One of the first ‘ah-hah’ moments for me came after a bad day at work. Things were not going well at the company. We had been ‘merged’ with another firm, and the particular area I worked in was being ‘downsized’ for people from my company and we were one by one being ‘transferred’, ‘fired’, or ‘let go’. In one case, a fellow was brought in and offered a position in another part of the company for a 15% reduction in salary while the equivalent folks from the ‘new’ company were being granted $50K to $100K ‘bonuses’ so they could buy homes in the new area.

I parked the car in the garage, noted that I needed to change the oil, and came in through the laundry room. My two daughters (age 3 and 10) were at the dinner table, and my wife was busy setting things straight. I was not in a good mood. I really felt ‘uncared for’ at work. I ‘asked’ in a rough tone about dinner, the mail, and whether the kids’ had washed their hands. Mom wasn’t in such a good mood either and let us all know it as she sat down. As soon as she sat down, the older daughter reached over and pinched the younger one at the same time the little kitten came in under the dining room table. Whereupon the younger one actually kicked the cat!! My Ah HAH, of course, was that I had brought this into the house. It was my fault, and between laughing at the situation and apologizing for it, we carried on. It doesn’t always happen that way, though, if you are not caring for your people at work. It could happen like the way these researchers have found.
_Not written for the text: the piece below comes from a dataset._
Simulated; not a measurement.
{"formula": "MnRhIr6", "space_group": "P4/mmm", "property": "plasma frequency and Fermi velocity", "method": {"name": "r²SCAN", "program": "The DFT code and BoltzTraP2 26.3.1", "known_error": "In our tests on 28 metals, its plasma frequencies missed the measured ones by 13% in the median and were mostly too high, most of all in the magnets Fe and FeSn, at 1.7 and 2.6 times the measured."}, "notes": ["BoltzTraP2 interpolated the bands from 4075 irreducible k-points. The sums over the Fermi surface are at 300 K, without spin–orbit coupling. The plasma frequency is Drude's, unscreened. All electrons are taken to have one mean free path λ, which isn't calculated. Correlations that make electrons heavier are left out.", "These are the figures of the magnetic order that is given, and can change much with that order.", "The remaining notes are on the crystal's structure and ground state.", "r²SCAN can give a metal moments that are too large, or that the real one lacks, and can choose the wrong order."], "structure": {"cell": {"a": 3.826, "c": 7.654}, "sites": [["Mn", "1a", 0, 0, 0], ["Rh", "1b", 0, 0, 0.5], ["Ir", "1c", 0.5, 0.5, 0], ["Ir", "1d", 0.5, 0.5, 0.5], ["Ir", "4i", 0, 0.5, 0.2496]], "relaxed_in": "r²SCAN", "starting_structure": "a calculated one from the Alexandria database"}, "values": {"plasma_frequency_eV": 5.11, "rms_fermi_velocity_1e5_m_per_s": 3.72, "resistivity_times_mean_free_path_1e-16_ohm_m2": 8.02, "lowest_plasma_frequency_eV": 3.73, "highest_plasma_frequency_eV": 5.68, "resistivity_times_mean_free_path_along_best_axis_1e-16_ohm_m2": 6.68, "resistivity_times_mean_free_path_along_worst_axis_1e-16_ohm_m2": 13.4}, "ground_state": {"method": "r²SCAN", "program": "dft", "energy_above_hull_meV_per_atom": 30, "magnetic_order": "antiferromagnetic"}, "notes_on_the_results": {"notes": ["The plasma frequency is 5.68 eV in the ab plane and 3.73 along c, with a root mean square of 5.11. On their own k-mesh, these sums have 1.01 states per eV and atom at the Fermi level.", "The resistivity times λ is 6.68 × 10⁻¹⁶ Ω m² in the ab plane and 13.4 along c, with a harmonic mean of 8.02."]}, "run_times": {"this_property": ["r²SCAN single point with band energies, 28 runs (16 atoms, 392 k-points, spin-polarised): from 32 s (bands at 45 k-points) to 2.1 min (bands at 314 k-points) on 16 vCPUs, summing to 33 min.", "BoltzTraP2, band interpolation and Boltzmann transport, 5 runs (16 atoms): from 7 s (40 bands, 45 irreducible k-points) to 45 s (40 bands, 1,539 irreducible k-points) on 4 vCPUs (AMD EPYC), summing to 87 s.", "BoltzTraP2, band interpolation and Boltzmann transport (16 atoms, 40 bands, 4,075 irreducible k-points): 95 s on 32 vCPUs (Intel Xeon).", "Together these used 9.8 vCPU-hours."]}}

top.", "rev-vdW-DF2": [-1.65, 0.16, 10.6, 10.8, 11.1], "r²SCAN+rVV10": [-1.87, 0.18, 10.4, 10.7, 10.9], "optB88-vdW": [-1.55, 0.17, 10.5, 10.8, 11.0], "RPBE": [-1.39, 0.16, 10.6, 10.9, 11.1], "log10_prefactor": 12.3}], "N(CH3)2*": [{"step": "N(CH3)2* → CH3NCH2* + H*", "values": "as above"}]}, "the_precursor_alone": {"about": "One dose and purge of the precursor on the clean face at 400 °C, in rev-vdW-DF2's simulation.", "gases_given_off_less_taken_up_per_nm2": {"H2(g)": 3.7, "Ti(N(CH3)2)4(g)": -0.31, "CH3NCH2(g)": 0.014}, "left_on_each_nm2": {"Si*": 3.8, "C*": 2.5, "N*": 1.2}, "one_of_its_routes": "TiSi2(s) + Ti(N(CH3)2)4(g) → 2 TiSi(s) + 12 H2(g) + 8 C* + 4 N*", "steps": [{"step": "Ti(N(CH3)2)4(g) → Ti(N(CH3)2)4*", "values": "as above"}, {"step": "Ti(N(CH3)2)4* → Ti(N(CH3)2)3* + N(CH3)2*", "values": "as above"}, {"step": "Ti(N(CH3)2)3* → Ti(N(CH3)2)2* + N(CH3)2*", "values": "as above"}, {"step": "Ti(N(CH3)2)2* → Ti(N(CH3)2)* + N(CH3)2*", "values": "as above"}, {"step": "Ti(N(CH3)2)* → Ti(CH3NCH2)* + H*", "values": "as above"}, {"step": "Ti(CH3NCH2)* → Ti* + CH3NCH2*", "values": "as above"}, {"step": "N(CH3)2* → CH3NCH2* + H*", "times": "3", "values": "as above"}, {"step": "CH3NCH2* → CH3NCH* + H*", "times": "4", "rev-vdW-DF2": [-0.12, 0.59, 8.3, 9.2, 9.8], "r²SCAN+rVV10": [-0.13, 0.67, 7.5, 8.5, 9.2], "optB88-vdW": [-0.13, 0.66, 7.6, 8.5, 9.2], "RPBE": [-0.18, 0.76, 6.5, 7.6, 8.5], "bonds_at_the_saddle": "C–H 1.59 Å", "log10_prefactor": 14.3}, {"step": "CH3NCH* → CH3N* + CH*", "times": "4", "rev-vdW-DF2": [-1.06, 0.67, 6.3, 7.4, 8.2], "r²SCAN+rVV10": [-1.17, 0.75, 5.4, 6.7, 7.6], "optB88-vdW": [-1.07, 0.67, 6.2, 7.3, 8.2], "RPBE": [-0.83, 0.91, 3.7, 5.3, 6.4], "bonds_at_the_saddle": "C–N 2.02 Å", "log10_prefactor": 13.3}, {"step": "CH3N* → CH2N* + H*", "times": "4", "rev-vdW-DF2": [0.24, 0.92, 4.4, 5.8, 6.9], "r²SCAN+rVV10": [0.19, 0.95, 4.0, 5.5, 6.6], "optB88-vdW": [0.31, 0.99, 3.7, 5.2, 6.3], "RPBE": [0.41, 1.07, 2.8, 4.5, 5.7], "bonds_at_the_saddle": "C–H 1.67 Å", "log10_prefactor": 13.9}, {"step": "CH2N* → HCN* + H*", "times": "4", "rev-vdW-DF2": [0.21, 0.83, 5.4, 6.7, 7.7], "r²SCAN+rVV10": [0.2, 0.9, 4.7, 6.2, 7.2], "optB88-vdW": [0.21, 0.86, 5.1, 6.5, 7.4], "RPBE": [0.28, 0.91, 4.6, 6.1, 7.1], "bonds_at_the_saddle": "C–H 1.67 Å", "log10_prefactor": 14.1}, {"step": "HCN* → CH* + N*", "times": "4", "rev-vdW-DF2": [-1.09, 0.76, 5.4, 6.7, 7.7], "r²SCAN+rVV10": [-1.34, 0.71, 5.9, 7.2, 8.1], "optB88-vdW": [-1.13, 0.79, 5.0, 6.4, 7.4], "RPBE": [-1.08, 0.72, 5.8, 7.1, 8.0], "bonds_at_the_saddle": "C–N 1.85 Å", "log10_prefactor": 13.4}, {"step": "CH* → C* + H*", "times": "8", "rev-vdW-DF2": [0.19, 1.5, -1.5, 1.1, 2.9], "r²SCAN+rVV10": [0.19, 1.67, -3.3, -0.5, 1.6], "optB88-vdW": [0.15, 1.51, -1.6, 1.0, 2.8], "RPBE": [0.3, 1.57, -2.3, 0.4, 2.3], "bonds_at_the_saddle": "C–H 1.61 Å", "log10_prefactor": 14.2}, {"step": "2 H* → H2*", "times": "12", "values": "as above"}, {"step": "H2* → H2(g)", "times": "12", "values": "as above"}, {"step": "Ti* → Ti(s)", "values": "as above"}, {"step": "TiSi2(s) → TiSi(s) + Si*", "times": "2", "reaction_energy_eV": {"rev-vdW-DF2": 0.1, "r²SCAN+rVV10": 0.0, "optB88-vdW": -0.03, "RPBE": 0.07}}, {"step": "1/2 Ti(s) + Si* → 1/2 TiSi2(s)", "times": "2", "values": "as above"}]}, "by_thermodynamics": {"about": "Each reactant's most favourable overall reaction by itself or with the film, whatever its rate, among the calculated solids and this network's gases, by rev-vdW-DF2's free energy at 300 °C.", "Ti(N(CH3)2)4": {"reaction": "11/3 TiSi2(s) + Ti(N(CH3)2)4(g) → 22/3 SiC(s) + 2/3 TiC(s) + 4 TiN(s) + 12 H2(g)", "electronic energy, and free energy at 200, 300 and 400 °C with each gas at 1 bar, in eV": {"rev-vdW-DF2": [-8.92, -16.74, -17.83, -18.94], "r²SCAN+rVV10": [-9.59, -17.41, -18.49, -19.6], "optB88-vdW": [-10.24, -18.06, -19.14, -20.25], "RPBE": [-4.33, -12.15, -13.23, -14.34]}, "agreement": "The functionals agree on the sign at 300 °C, where they differ by up to 5.91 eV, or 34% of its mean size."}, "Si2H6": {"reaction": "Si2H6(g) → 2 Si(s) + 3 H2(g)", "electronic energy, and free energy at 200, 300 and 400 °C with each gas at 1 bar, in eV": {"rev-vdW-DF2": [-0.58, -1.56, -1.74, -1.92], "r²SCAN+rVV10": [-0.48, -1.46, -1.64, -1.82], "optB88-vdW": [-0.52, -1.49, -1.67, -1.86], "RPBE": [-0.12, -1.1, -1.28, -1.46]}, "agreement": "The functionals agree on the sign at 300 °C, where they differ by up to 0.46 eV, or 29% of its mean size."}}, "decomposition_in_the_gas": {"method": "Single points in Gaussian bases in our DFT code, on PBE0-D3(BJ) structures, for the single steps that a search with the learned potential OrbMol-v2 found likeliest. Saddles have transition-state theory's rates, and bonds that break without one a ceiling, from rejoining at every collision. The rates are for 10 Pa of the vapour in 100 Pa of N2, and are forward ones alone, so less is lost where the products rejoin. Surfaces, chains and routes of several steps aren't counted, and can be far faster. Against 5 measured rates of silanes' and aluminium alkyls' eliminations at high pressure, the rates were off by a mean factor of 18.1 in ωB97M-V, 19.8 in PBE0-D3(BJ) and 86.0 in r²SCAN-D4. As free-energy barriers, in ωB97M-V, 8 differences between them of over 0.2 eV (0.68 on average) were 29% off, and 100% had the right sign. So ωB97M-V missed our pass mark (tenfold, with differences under 50% off and 85% right in sign). No transition metal's rate was checked, nor the slowing at low pressure. These rates aren't in the simulation.", "Ti(N(CH3)2)4": {"fastest_at_400_°C": "Ti(N(CH3)2)4 → Ti(CH3NCH2)(N(CH3)2)2 + HN(CH3)2", "log10 of the calculated channels' forward rate per second at 200, 300 and 400 °C": {"ωB97M-V": [-4.0, -1.0, 1.2], "PBE0-D3(BJ)": [-3.4, 0.4, 2.3], "r²SCAN-D4": [-4.3, -0.2, 2.1], "ωB97M(2)": [-3.9, -0.7, 1.4], "CCSD(T)": [-4.5, -0.7, 1.4]}}, "Si2H6": {"fastest_at_400_°C": "Si2H6 → SiH4 + SiH2", "doubts": ["Some of these results are doubtful; see the notes after them."], "log10 of the calculated channels' forward rate per second at 200, 300 and 400 °C": {"ωB97M-V": [-7.6, -3.8, -1.2], "PBE0-D3(BJ)": [-9.8, -5.4, -2.5], "r²SCAN-D4": [-9.9, -5.5, -2.6], "ωB97M(2)": [-8.0, -4.1, -1.5], "CCSD(T)": [-8.0, -4.1, -1.5]}, "notes_on_the_results": {"doubts": ["This molecule is one of the check's. At 327 °C and high pressure, ωB97M-V's rate for single molecules is 25 times too fast."]}}}}, "simulated_growth": {"about": "Simulated every 25 °C. Growth is the metal's atoms a nm² in the last cycle, and counts from 0.15. It's unlimited, as in chemical vapour deposition, if it's over 30 or if a dose of the precursor by itself still deposits over a quarter as much after 200 to 1,600 s of it, on the shared steps, which lack any traps that this cycle's add. That deposit may then still be changing, by tenfold or more. What one reactant deposits otherwise is named at about that share, and etching is a net loss of the metal. Such rates assume an endless supply of gas. Self-limited growth needn't be saturated, since the cycle may clear the residues that stop a reactant by itself: in one such cycle, a tenfold dose of Al(CH3)3 gave 2 to 7 times as much Al at 300 to 500 °C. A window is where growth is self-limited, the metal's share of the deposit is within 9 at.% of the film's, the precursor doesn't go on depositing with its residues, and no foreign solid is named. One is named only if it's favoured at the end of every dose (in unlimited growth, of the precursor's), among the elements and the incomplete set of compounds, nearly all binary, that were calculated. The face also has to hold over one atom a nm² of each of its foreign elements, even if only in whole ligands, so a solid may be favoured within a window too. Of several, the one that gains most for each of its atoms is named, though another may be more stable. That test can rest on a trace of adatoms, whose chemical potential is numerically unsure by 0.3 eV or more, and which may be far too few for that solid to grow. All four functionals put every checked deposition from a halide, a carbonyl or RuO4 too far uphill, by about half of its enthalpy's mean size, so a lack of growth, or etching, may be false even where they agree.", "doubt": "The precursor's carbon has no sink in the model's main runs, so any that stays shuts the face, and limits the growth by assumption. A lack of deposition by the precursor alone, or a window's upper end, is therefore no sign that it's stable. In the other limit, if its carbon can also become graphite with no barrier, which may be too easy, the precursor alone first goes on depositing at 600 °C in rev-vdW-DF2. Only bare C atoms and chains become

Ilies, Wilson, and Wagner (2009) report the extent to which job satisfaction (measured at work during the day) has a spillover effect into marital or household attitude as measured during the evening. Just like it did with me. Initial results in this study confirm that people feel cared about more deeply when there is an appropriate regard at work for the elements of the homelife that are important to the employee and that intersect with the work life. Read that paragraph again. The extent to which you recognize an individual’s important home life can strongly impact their performance at work. Now that you know that, if you don’t do that at work, you are taking performance away from your company.

Furthermore, a high level of feeling cared for results in higher levels of job involvement, job satisfaction, organizational commitment, productivity, performance and intrinsic motivation. It is negatively related to intentions to quit. People who feel cared for at work don’t quit on you. That result is found in both US and international studies.

International Aspects of Job Satisfaction and Caring

Some studies find that culture plays an important role in how employees feel cared for at work. Managers in Denmark (Bass and Eldridge, 1979) found that societal concerns were emphasized as ways people feel cared for. American, British, and German managers strongly valued a profit motive. Kannungo and Wright (1983) showed differences in autonomy and individual achievement between British and French managers. The French valued competent supervision, sound company policies, fringe benefits, security and comfortable working conditions. It turns out that autonomy is more important to western societies. Dowling and Nagel (1986) contrasted Australian and American business majors and found that extrinsic values (which includes feeling cared for as well as salary) were favored in Australia while Americans stressed self-fulfillment, responsibility and other intrinsic factors (including having interesting work).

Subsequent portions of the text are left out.